■ Instructions to follow
Please answer these from the guide to GCP compute services, using its own facts.
1. Which option does the guide say has largely superseded App Engine?
2. In the decision tree, which service is called the safe default when none of the other cases clearly apply?
3. What is the default concurrency of a Cloud Run container, and how high can it be raised?

■ Text block

*** Block opens ***

Compute Engine vs GKE vs Cloud Run — Which GCP Compute Service to Choose (2026)

The hardest single ACE topic is not memorising facts. It is making the right compute choice when two options both could work. Google's exam writers love giving you scenarios where Cloud Run, GKE, and Compute Engine could all technically run the workload — and expecting you to pick the one that minimises operational overhead while meeting the constraints.

This guide walks through each option, when each is the right answer, and the exam tells that signal which one to pick.

The five GCP compute options

From most managed to least managed:

Cloud Functions (Gen 2) — event-driven, single-function, fully managed.
Cloud Run — containerised, request-driven (or job-driven), fully managed.
App Engine — managed runtime for specific languages (standard) or containers (flex). Largely superseded by Cloud Run.
GKE (Autopilot or Standard) — managed Kubernetes. Autopilot = node-managed by Google. Standard = you manage nodes.
Compute Engine — raw VMs. Full OS control, you manage everything inside.

The decision tree

Run through these questions in order:

Is the workload a single event-triggered function (one HTTP endpoint, one Pub/Sub trigger, one Cloud Storage event)? → Cloud Functions Gen 2.
Is it a stateless request/response container that should scale to zero? → Cloud Run service.
Is it a finite batch job that runs to completion? → Cloud Run jobs (or Batch for very large parallel workloads).
Does the workload need Kubernetes-specific features (StatefulSets, Operators, complex service meshes, GitOps-driven multi-team clusters)? → GKE. Default to Autopilot.
Does it need node-level customisation (DaemonSets, privileged containers, custom CNI, specific node OS, node-local storage)? → GKE Standard.
Does it need a full VM (lift-and-shift, GPU/TPU, large memory beyond container limits, specialised software that does not containerise)? → Compute Engine.
None of the above clearly apply? → Cloud Run is the safe default.

Cloud Run in depth

Cloud Run runs containers and bills you by request and per-container CPU/memory time. Two flavours:

Cloud Run services — request/response. HTTP traffic comes in, container responds, scales 0 to N based on traffic.
Cloud Run jobs — finite batch. You define a job, run it manually or on a schedule, it executes to completion, exits, you pay for execution time only.

Cloud Run service essentials

Revisions: every deploy creates a new revision. You can split traffic between revisions (e.g., 90/10 canary).
Min/max instances: min=0 scales to zero (cheapest, has cold starts). min=1+ keeps warm instances (no cold start, costs more).
Concurrency: how many concurrent requests one container handles. Default 80. Can be raised up to 1000 or lowered to 1 (for workloads that cannot handle concurrency).

*** Block closes ***

■ Stored data
*** Block opens ***

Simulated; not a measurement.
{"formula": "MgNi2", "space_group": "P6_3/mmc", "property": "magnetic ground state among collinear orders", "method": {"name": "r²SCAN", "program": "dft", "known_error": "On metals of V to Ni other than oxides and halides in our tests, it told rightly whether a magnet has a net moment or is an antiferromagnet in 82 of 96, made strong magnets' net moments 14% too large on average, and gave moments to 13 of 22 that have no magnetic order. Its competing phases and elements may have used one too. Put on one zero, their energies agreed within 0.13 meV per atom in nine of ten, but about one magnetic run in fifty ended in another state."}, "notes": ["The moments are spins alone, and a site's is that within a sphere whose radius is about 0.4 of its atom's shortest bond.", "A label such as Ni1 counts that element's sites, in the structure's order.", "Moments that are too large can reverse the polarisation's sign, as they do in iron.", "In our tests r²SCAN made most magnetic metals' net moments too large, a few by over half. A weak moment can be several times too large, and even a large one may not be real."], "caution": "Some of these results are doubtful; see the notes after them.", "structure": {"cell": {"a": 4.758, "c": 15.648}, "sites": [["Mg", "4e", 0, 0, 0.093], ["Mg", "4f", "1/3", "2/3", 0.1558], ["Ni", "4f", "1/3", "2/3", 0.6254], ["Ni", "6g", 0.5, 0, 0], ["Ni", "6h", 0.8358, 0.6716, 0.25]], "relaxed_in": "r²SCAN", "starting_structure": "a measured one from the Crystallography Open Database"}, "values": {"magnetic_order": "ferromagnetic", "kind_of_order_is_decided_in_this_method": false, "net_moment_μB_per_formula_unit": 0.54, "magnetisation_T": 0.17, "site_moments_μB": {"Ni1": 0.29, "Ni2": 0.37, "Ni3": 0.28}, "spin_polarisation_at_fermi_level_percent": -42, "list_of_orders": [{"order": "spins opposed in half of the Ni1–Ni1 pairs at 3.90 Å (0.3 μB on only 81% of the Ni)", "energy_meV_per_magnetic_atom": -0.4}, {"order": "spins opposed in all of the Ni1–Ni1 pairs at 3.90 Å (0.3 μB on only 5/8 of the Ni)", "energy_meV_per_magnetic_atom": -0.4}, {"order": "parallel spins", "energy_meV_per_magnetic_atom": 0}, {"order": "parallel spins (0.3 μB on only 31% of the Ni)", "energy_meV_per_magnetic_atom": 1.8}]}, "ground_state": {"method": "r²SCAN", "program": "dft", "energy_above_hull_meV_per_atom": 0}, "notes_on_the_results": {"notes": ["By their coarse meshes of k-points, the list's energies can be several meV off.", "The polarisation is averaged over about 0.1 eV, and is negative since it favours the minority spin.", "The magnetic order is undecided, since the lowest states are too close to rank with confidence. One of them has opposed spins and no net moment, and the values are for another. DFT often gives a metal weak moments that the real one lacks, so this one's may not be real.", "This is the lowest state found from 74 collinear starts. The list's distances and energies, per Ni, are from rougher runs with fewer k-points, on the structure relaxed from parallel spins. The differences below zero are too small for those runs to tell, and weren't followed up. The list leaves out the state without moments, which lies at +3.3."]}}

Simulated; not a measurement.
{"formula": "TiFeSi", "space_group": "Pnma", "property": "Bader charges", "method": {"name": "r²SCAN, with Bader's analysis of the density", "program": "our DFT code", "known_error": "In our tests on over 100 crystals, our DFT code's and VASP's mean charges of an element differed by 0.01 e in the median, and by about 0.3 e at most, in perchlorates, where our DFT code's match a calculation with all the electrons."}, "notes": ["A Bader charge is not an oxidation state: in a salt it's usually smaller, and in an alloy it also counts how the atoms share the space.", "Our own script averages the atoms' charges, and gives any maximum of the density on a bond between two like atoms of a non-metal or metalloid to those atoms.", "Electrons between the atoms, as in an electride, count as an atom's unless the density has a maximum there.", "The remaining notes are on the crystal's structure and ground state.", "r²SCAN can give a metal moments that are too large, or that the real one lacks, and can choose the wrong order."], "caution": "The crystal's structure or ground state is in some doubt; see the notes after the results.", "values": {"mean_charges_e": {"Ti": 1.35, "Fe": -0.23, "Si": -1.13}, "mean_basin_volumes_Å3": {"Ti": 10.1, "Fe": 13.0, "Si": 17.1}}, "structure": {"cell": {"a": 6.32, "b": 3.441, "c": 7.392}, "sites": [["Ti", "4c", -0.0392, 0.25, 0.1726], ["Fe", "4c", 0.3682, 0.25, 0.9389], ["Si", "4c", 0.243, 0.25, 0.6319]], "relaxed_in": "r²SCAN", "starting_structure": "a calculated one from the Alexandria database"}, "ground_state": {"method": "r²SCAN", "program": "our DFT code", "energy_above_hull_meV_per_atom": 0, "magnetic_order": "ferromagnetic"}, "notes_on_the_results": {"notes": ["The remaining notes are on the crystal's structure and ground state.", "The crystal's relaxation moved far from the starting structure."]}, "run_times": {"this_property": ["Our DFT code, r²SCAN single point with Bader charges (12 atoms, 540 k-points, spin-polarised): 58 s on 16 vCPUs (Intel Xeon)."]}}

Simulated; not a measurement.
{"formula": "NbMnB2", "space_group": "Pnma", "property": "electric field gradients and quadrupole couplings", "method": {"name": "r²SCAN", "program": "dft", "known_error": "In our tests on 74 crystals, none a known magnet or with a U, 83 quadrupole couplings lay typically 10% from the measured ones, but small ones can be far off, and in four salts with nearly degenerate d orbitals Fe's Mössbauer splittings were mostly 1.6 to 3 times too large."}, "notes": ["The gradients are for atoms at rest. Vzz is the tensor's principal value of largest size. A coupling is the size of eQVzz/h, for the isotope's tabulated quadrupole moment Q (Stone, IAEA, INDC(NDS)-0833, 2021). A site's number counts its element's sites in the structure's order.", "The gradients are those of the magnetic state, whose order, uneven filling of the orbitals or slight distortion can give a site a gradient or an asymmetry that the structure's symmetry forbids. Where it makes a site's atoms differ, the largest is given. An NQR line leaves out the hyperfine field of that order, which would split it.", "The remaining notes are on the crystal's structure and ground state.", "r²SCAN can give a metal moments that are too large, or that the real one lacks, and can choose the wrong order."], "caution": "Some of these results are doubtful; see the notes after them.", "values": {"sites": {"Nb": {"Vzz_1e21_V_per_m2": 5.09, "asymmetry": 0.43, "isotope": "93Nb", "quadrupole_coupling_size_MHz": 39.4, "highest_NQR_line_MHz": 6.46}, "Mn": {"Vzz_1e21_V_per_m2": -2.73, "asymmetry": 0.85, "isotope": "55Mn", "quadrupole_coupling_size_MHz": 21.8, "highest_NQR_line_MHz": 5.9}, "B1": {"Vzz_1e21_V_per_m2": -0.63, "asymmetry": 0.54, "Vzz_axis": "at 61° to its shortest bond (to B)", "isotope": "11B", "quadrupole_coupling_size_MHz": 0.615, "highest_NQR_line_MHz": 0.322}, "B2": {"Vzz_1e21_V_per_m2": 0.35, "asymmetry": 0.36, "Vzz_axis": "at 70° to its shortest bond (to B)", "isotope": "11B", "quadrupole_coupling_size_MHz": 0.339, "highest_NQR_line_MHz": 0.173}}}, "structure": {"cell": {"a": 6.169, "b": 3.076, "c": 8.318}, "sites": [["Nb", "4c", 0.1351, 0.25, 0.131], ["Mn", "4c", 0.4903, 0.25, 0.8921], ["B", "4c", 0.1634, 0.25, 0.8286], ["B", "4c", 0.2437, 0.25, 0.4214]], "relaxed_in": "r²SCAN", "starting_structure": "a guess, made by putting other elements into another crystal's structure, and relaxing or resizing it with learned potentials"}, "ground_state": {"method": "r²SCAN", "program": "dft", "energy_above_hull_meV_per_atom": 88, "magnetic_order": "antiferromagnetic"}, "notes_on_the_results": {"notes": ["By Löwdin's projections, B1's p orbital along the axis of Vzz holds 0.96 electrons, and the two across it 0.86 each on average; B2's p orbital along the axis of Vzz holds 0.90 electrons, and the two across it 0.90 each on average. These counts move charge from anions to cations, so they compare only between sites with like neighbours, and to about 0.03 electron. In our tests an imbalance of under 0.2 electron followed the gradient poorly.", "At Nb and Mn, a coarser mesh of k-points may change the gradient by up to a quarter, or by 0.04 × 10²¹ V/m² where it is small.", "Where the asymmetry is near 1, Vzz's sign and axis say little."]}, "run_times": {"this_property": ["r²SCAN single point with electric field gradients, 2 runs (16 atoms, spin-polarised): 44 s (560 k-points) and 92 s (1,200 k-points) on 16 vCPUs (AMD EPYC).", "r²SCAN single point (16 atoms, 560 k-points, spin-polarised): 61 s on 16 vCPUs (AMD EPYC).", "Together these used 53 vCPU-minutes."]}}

*** Block closes ***
*** Block opens ***

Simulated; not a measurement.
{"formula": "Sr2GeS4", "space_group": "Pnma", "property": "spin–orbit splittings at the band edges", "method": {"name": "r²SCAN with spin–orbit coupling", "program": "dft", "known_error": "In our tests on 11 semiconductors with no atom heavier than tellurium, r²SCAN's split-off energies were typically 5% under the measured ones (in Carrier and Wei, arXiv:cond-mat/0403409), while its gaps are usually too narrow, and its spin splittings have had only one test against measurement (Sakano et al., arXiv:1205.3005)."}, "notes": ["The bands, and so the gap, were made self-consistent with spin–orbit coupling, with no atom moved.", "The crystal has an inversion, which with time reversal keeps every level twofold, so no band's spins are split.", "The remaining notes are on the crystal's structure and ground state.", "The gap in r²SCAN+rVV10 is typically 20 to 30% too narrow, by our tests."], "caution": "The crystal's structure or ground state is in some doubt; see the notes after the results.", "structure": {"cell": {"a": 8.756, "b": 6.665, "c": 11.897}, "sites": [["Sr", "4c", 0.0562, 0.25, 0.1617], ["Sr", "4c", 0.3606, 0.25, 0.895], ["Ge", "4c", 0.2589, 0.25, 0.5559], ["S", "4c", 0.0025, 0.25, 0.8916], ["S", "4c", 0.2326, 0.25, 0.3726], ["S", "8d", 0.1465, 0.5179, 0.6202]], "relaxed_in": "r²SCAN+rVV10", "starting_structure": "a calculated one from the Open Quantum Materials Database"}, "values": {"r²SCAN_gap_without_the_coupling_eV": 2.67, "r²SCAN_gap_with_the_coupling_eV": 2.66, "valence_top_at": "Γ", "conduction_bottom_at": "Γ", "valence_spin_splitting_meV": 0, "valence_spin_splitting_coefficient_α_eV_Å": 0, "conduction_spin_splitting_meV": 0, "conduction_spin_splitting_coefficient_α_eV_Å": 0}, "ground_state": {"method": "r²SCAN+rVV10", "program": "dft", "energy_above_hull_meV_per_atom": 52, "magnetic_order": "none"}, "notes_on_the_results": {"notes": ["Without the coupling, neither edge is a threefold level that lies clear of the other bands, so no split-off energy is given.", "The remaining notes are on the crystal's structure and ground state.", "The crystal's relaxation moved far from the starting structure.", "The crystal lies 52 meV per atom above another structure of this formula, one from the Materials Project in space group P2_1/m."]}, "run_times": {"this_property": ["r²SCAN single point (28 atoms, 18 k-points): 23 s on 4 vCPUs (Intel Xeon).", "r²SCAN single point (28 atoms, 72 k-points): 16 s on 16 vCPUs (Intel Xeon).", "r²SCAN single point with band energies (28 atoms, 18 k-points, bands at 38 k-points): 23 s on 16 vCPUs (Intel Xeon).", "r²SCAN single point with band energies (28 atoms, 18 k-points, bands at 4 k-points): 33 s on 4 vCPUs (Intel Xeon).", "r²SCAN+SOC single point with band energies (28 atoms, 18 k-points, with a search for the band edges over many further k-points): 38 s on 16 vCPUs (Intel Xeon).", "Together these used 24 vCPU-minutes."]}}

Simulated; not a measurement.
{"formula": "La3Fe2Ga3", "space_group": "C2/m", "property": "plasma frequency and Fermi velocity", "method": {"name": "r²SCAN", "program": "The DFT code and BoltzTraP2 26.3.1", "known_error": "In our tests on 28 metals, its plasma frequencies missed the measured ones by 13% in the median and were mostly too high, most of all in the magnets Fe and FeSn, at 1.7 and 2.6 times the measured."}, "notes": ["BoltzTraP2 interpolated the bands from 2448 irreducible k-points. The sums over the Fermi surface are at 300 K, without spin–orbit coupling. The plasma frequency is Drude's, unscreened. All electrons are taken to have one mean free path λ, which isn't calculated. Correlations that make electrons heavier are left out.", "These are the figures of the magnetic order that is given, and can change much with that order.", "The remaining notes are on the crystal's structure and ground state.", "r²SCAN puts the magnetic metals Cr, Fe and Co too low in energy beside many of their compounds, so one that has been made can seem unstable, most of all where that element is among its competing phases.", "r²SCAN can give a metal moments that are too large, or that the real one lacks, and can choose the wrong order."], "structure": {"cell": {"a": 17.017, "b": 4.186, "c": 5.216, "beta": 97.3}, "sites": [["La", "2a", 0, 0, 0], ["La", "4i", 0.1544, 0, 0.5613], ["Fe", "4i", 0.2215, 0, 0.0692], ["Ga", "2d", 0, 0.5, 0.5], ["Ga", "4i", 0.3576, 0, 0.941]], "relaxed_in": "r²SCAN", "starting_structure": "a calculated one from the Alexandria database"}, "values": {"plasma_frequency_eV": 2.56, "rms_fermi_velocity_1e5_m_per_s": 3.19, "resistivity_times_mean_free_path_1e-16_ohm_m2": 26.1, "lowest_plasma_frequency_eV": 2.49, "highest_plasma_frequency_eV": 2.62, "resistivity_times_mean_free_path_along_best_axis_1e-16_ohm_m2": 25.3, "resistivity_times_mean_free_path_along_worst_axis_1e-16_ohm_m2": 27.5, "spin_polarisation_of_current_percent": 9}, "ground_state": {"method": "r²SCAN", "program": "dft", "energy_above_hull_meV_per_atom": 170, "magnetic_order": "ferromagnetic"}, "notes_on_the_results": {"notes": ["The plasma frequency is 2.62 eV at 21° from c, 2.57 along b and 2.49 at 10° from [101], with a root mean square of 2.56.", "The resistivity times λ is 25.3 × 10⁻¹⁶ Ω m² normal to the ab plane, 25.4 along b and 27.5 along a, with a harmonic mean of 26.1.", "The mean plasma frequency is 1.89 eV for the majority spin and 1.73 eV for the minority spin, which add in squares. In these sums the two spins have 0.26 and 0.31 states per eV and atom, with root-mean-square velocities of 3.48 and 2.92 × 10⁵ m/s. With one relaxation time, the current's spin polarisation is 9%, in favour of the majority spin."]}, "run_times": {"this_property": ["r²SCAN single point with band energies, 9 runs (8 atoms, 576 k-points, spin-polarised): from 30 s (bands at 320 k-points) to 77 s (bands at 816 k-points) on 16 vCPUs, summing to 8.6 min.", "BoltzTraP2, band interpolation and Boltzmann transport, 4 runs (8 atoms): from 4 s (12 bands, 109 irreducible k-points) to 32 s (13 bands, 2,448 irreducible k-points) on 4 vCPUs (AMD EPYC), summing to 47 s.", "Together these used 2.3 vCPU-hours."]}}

*** Block closes ***
*** Block opens ***

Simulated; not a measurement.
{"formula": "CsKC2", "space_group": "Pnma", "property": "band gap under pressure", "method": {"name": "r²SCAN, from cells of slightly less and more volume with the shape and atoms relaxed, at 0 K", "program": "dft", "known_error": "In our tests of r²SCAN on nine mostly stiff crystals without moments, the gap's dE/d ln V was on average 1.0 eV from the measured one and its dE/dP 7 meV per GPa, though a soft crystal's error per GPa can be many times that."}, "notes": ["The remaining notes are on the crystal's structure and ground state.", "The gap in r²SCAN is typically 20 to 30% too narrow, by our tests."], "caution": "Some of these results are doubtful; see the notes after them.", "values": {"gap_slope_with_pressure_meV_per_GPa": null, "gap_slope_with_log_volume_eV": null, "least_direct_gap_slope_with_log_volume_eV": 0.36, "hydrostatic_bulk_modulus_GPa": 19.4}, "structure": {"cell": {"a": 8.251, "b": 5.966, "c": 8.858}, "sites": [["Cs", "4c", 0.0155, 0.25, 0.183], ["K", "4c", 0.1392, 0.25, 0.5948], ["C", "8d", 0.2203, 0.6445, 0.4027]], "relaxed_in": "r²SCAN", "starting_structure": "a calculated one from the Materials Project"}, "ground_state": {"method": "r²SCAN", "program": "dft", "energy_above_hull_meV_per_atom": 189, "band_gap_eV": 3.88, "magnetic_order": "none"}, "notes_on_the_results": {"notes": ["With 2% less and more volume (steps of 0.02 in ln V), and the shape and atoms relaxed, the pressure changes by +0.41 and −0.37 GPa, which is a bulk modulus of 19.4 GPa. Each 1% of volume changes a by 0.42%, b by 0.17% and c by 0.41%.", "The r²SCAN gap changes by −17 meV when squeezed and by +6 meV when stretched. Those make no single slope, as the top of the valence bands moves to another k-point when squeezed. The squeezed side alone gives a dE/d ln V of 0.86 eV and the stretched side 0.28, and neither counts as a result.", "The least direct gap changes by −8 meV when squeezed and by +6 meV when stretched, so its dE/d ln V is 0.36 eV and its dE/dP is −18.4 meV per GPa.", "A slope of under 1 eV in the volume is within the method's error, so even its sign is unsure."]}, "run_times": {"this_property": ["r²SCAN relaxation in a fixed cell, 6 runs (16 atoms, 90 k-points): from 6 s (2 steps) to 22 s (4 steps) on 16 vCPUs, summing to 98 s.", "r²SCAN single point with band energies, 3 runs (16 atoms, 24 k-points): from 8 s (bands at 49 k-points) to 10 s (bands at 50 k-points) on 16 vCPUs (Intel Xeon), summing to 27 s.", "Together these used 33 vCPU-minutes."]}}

*** Block closes ***

■ Written answer
1. Cloud Run.
2. Cloud Run.
3. The default is 80, and it can be raised up to 1000.